■ What needs to be done: Check each line of the entries below for the string "depth" and state how many lines have it, with no other text.

(Saved data entries)
════════════════════

Calculated properties

Zn3AsBr3 [Pm, no. 6] by AM05 (remark: doubtful) → mean electronic relative permittivity 5.253, long-wavelength refractive index (mean over directions) 2.292
Ba4BiP3O10 [P1, no. 1] by r²SCAN (remark: doubtful: this method may have relaxed the cell to another structure than the given one) → mean electronic relative permittivity 3.760
GeHf2C3 [P3m1, no. 156] by r²SCAN (remark: doubtful) → mean electronic relative permittivity 11.42, long-wavelength refractive index (mean over directions) 3.380
BaO3 [Aea2, no. 41], 2.5 GPa by r²SCAN+D3(BJ) → mean electronic relative permittivity 3.072, long-wavelength refractive index (mean over directions) 1.753
InHOS [P21/m, no. 11] by HLE16 → mean electronic relative permittivity 3.802, long-wavelength refractive index (mean over directions) 1.950
Li2ThSnSe4 [P2/m, no. 10], -3% isotropic strain within the (001) plane by GGA-PBEsol (remark: doubtful) → mean electronic relative permittivity 9.978, long-wavelength refractive index (mean over directions) 3.159
Ba2SrO3 [Cmcm, no. 63], 6 GPa by LDA → mean electronic relative permittivity 4.571, long-wavelength refractive index (mean over directions) 2.138
CaZrF6 [Cmme, no. 67] by GGA-PBEsol → mean electronic relative permittivity 2.573, long-wavelength refractive index (mean over directions) 1.604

vacancy on a fourfold site next to Ti and La in ZrO2 at a relative chemical potential Δμ(O) of −4.15 eV was studied in VASP (PBEsol, Makov-Payne), where its trap depth of the first electron equals 0.792 eV and its lattice relaxation energy for the first electron equals 0.950 eV.

Within VASP (PBEsol, Makov-Payne), 3-fold VO beside the dopant in Al-doped polar HfO2 with Δμ(O) = −2 eV is found to have a trap depth of the first electron of 1.19 eV, a lattice relaxation energy for the first electron of 1.03 eV, a first-electron optical trap depth of 2.22 eV and an E_binding of 1.19 eV.

vacancy on a fourfold site next to Ge and Sc in Y2O3 at a relative chemical potential Δμ(O) of −2 eV was studied in our DFT code (r2SCAN, Freysoldt), where its trap depth of the first electron equals 2.27 eV and its first-electron optical trap depth equals 4.26 eV.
r2SCAN predicts that Be₈MoMg₇Si₁₆P₃₂ (space group I4̄) has a formation energy of -0.40 eV per atom. r2SCAN predicts that Sr₄Al₂O₈ (space group P2₁/c) has a density of 4.29 g/cm³, an energy above competing phases of 106 meV/atom and a cohesive energy of 5.52 eV/atom. r²SCAN+rVV10 gives Cu4In3AlSe8 (space group P1) a calculated band gap of 0.34 eV. When CuIn0.75Al0.25Se2 (alloy, I-42d) is measured, the band gap is 1.25 eV (film, long-wavelength edge of solar-cell quantum efficiency). HSE06 predicts that PbY₂O (space group P4/nmm) has a calculated band gap of 0.00 eV. r2SCAN predicts that Pt2InBi (space group P-6m2) has a shear modulus of 40 GPa and a Young's modulus of 108 GPa. PBEsol gives MgTb₂Ge₂ (space group P4/mbm) (remark: 4f levels left out) a calculated band gap of 0.00 eV. r2SCAN gives TlZnPO4 (space group P21) a volume of 15.0 Å³ per atom. HSE06 (on a learned potential's structures, which DFT didn't relax again where its forces were small, with any size correction from that potential's own relaxations, and in HSE06's lattice) predicts that inverse spinel zinc orthostannate (space group Imma) has a migration barrier for interstitial H along the easiest path, by HSE06 of 0.209 eV. r2SCAN predicts that BiKTe₂ (space group R3̄m) has a shear modulus of 17 GPa and a Young's modulus of 42 GPa. r²SCAN+rVV10 gives AuSn5Se4 (space group I4/m) a shear modulus of 26 GPa and a Young's modulus of 69 GPa. r2SCAN gives ScTi3As2 (space group I4mm) a density of 5.55 g/cm³, an energy above competing phases of 14 meV/atom, a cohesive energy of 4.99 eV/atom and a states at Fermi level of 0.57 per eV per atom. r²SCAN+rVV10 predicts that V₂NbTe₆ (space group C2/m) has a formation energy of -0.48 eV per atom. r²SCAN+rVV10 predicts that Sr2Zn3(PO4)2(TeO3)2 (space group P21/c) has a shear modulus of 37 GPa and a Young's modulus of 95 GPa. r2SCAN predicts that Th₃Ge₂ (space group P4/mbm) has a volume of 26.6 Å³ per atom. As measured, it has a volume of 26.51 Å³/atom (diffraction). r2SCAN predicts that VMg₂O₄Cl (space group Pbcm) has a calculated least direct gap of 3.45 eV. HSE06 predicts that Ta₂SrCs₂O₇ (space group I4/mmm) has a calculated band gap of 3.57 eV.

Computed values

Au [Fm-3m, cubic], vacancy-mediated jump of one Hf solute atom into an adjacent vacant Au site, 2.92 Å jump with fractional vector 0, 0.5, 0.5 by PBEsol + a wind-force scattering model (remark: the same calculation in r2SCAN missed its lab check; may depend on the cell's size) -> electron-wind coefficient K = Z*_wind ρ for current along the jump (negative for a push along the electron flow) -212 μΩ-cm
the gas-phase ion-pair formation e⁻ + RhCp(PMe3) → RhCp⁻ + PMe3⁺ + e⁻ by B2GP-PLYP-D3(BJ)//ωB97X-D3(BJ) (remark: not checked against measurements; a ground state's spin is unsure) -> minimum energy thermochemically required for the reaction at 0 K 9.20 eV
CH3C(CH2)NCHC* -> CH2C(CH2)NCHC* + H* on δ-Ni2Si(100) with Ni termination, in the b < a < c setting by harmonic transition-state theory on RPBE//rev-vdW-DF2 (remark: the surface itself rearranges) -> log10 of the rate constant of the forward reaction in s⁻¹ at 200 °C 3.3, log10 of the rate constant of the forward reaction in s⁻¹ at 300 °C 4.9, log10 of the rate constant of the forward reaction in s⁻¹ at 400 °C 6.1, log10(k_rev/s⁻¹) at 300 °C, per site at unit coverages 8.2
Ti-doped antipolar orthorhombic Pbca ZrO2 with 6.25% of the cation sites occupied by Ti, clamped to the polar phase's (001) plane at +2% biaxial strain, in its own lowest orientation, one quasi-random Zr30Ti2O64 cell by DFT (PBEsol) (remark: not checked against measurements) -> energy relative to the polar o-phase (Pca2_1) film -7.2 meV per formula unit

DFT results

## barium iridium fluoride (BaIrF$_{6}$) (space group R-3m)
PBEsol results
volume per atom: 15 A^3/atom
experiment: BaIrF6 (R-3): volume = 14.38 Å³/atom (293 K, diffraction)

## C$_{34}$H$_{22}$S$_{4}$ (space group C2/m), under an applied pressure of 1.5 GPa
SCC-DFTB+LJ (tight binding) results
calculated minimum vertical band gap: 0.915 eV

## ordered HgSe$_{0.125}$Te$_{0.875}$ (space group Pmm2)
LDA results
remark: doubtful: it includes the strain energy of another functional's geometry
formation enthalpy: -0.1 eV/atom

## calcium ferrite-type CaAl2O4 (space group Pnma), at 16 GPa
LC-ωPBE results
calculated E$_{gap}$: 12.7 eV

## intermetallic Fe$_{6}$CoNi$_{3}$ (space group P4mm)
PBEsol results
lattice constant a: 2.451 Å
c-axis lattice parameter: 18.06 Å
density: 8.731 g/cm3
average distance from each atom to its closest neighbor: 2.451 Å

## In2GaP3 (space group Immm), on the lattice of In2GaAs3
HSE06 results
calculated E$_{gap}$: 0.0 eV

## ordered NbMnRuAl$_{0.75}$Ga$_{0.25}$ (space group P-43m)
optB88-vdW results
D(E) averaged from about 0.4 eV below to about 0.4 eV above E$_{F}$: 0.873 states/eV per atom
degree of spin polarisation around E$_{F}$: -59.66 %
maximum local spin moment: 0.922 μB

## Li$_{2}$CdGeS$_{4}$ (space group I-42m)
r²SCAN results
calculated minimum vertical band gap: 2.773 eV
experiment: Li2CdGeS4 (Pmn21): band gap = 3.1 eV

First-principles data

KCrAs [P4/nmm, #129] / r²SCAN+rVV10 / E_form -0.4 eV atom⁻¹
Sc9Be4Si8Te3 [P-62m] / DFT (r2SCAN) / E_form -0.8 eV atom⁻¹
VCoB [Pnma] / DFT (PBE) / E_form -0.6 eV atom⁻¹
Cu3Au-type La3In / DFT (r2SCAN) / E_form -0.4 eV atom⁻¹
ScAlCO [P63mc, #186] / r²SCAN+rVV10 / E_form -2.0 eV atom⁻¹
YbAuGe [P63/mmc, #194] / DFT (PBE) / E_form -0.7 eV atom⁻¹
(C12H8Cl)Cl [P21, #4] / r²SCAN+D4 / E_form 0.1 eV atom⁻¹
Sr2CuTcO5 [Pmmm, #47] / DFT (r2SCAN) / E_form -2.2 eV atom⁻¹
NaH2PO4 [Fdd2, #43] / r²SCAN+rVV10 / E_form -2.0 eV atom⁻¹; vs measured: NaH2PO4 (P21/c): formation enthalpy -1536.8 kJ/mol (298 K)
TlAuS2 [C2/c, #15] / DFT (r2SCAN) / E_form -0.2 eV atom⁻¹
Rb4ZnFe2GeS8 [P2, #3] / DFT (r2SCAN) / E_form -1.0 eV atom⁻¹
Au2SnF8 [P-1, #2] / r²SCAN+rVV10 / E_form -1.8 eV atom⁻¹
Rb2GeBr6 [Fm-3m, #225] / r²SCAN+rVV10 / E_form -1.3 eV atom⁻¹
Rb2CaOsO6 [Fm-3m, #225] / DFT (PBE) / E_form -1.7 eV atom⁻¹
Zn2P2S6 [C2/m, #12] / HSEsol / E_form -0.5 eV atom⁻¹
K2VF5 [P4/mmm] / r²SCAN+U / E_form -3.2 eV atom⁻¹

α-WB (I41/amd), (110) surface, 4.4 Å film | PET-OMAD-S (machine-learned potential) | surface energy 2.67 J/m²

════════════════════

■ Expected answer: 3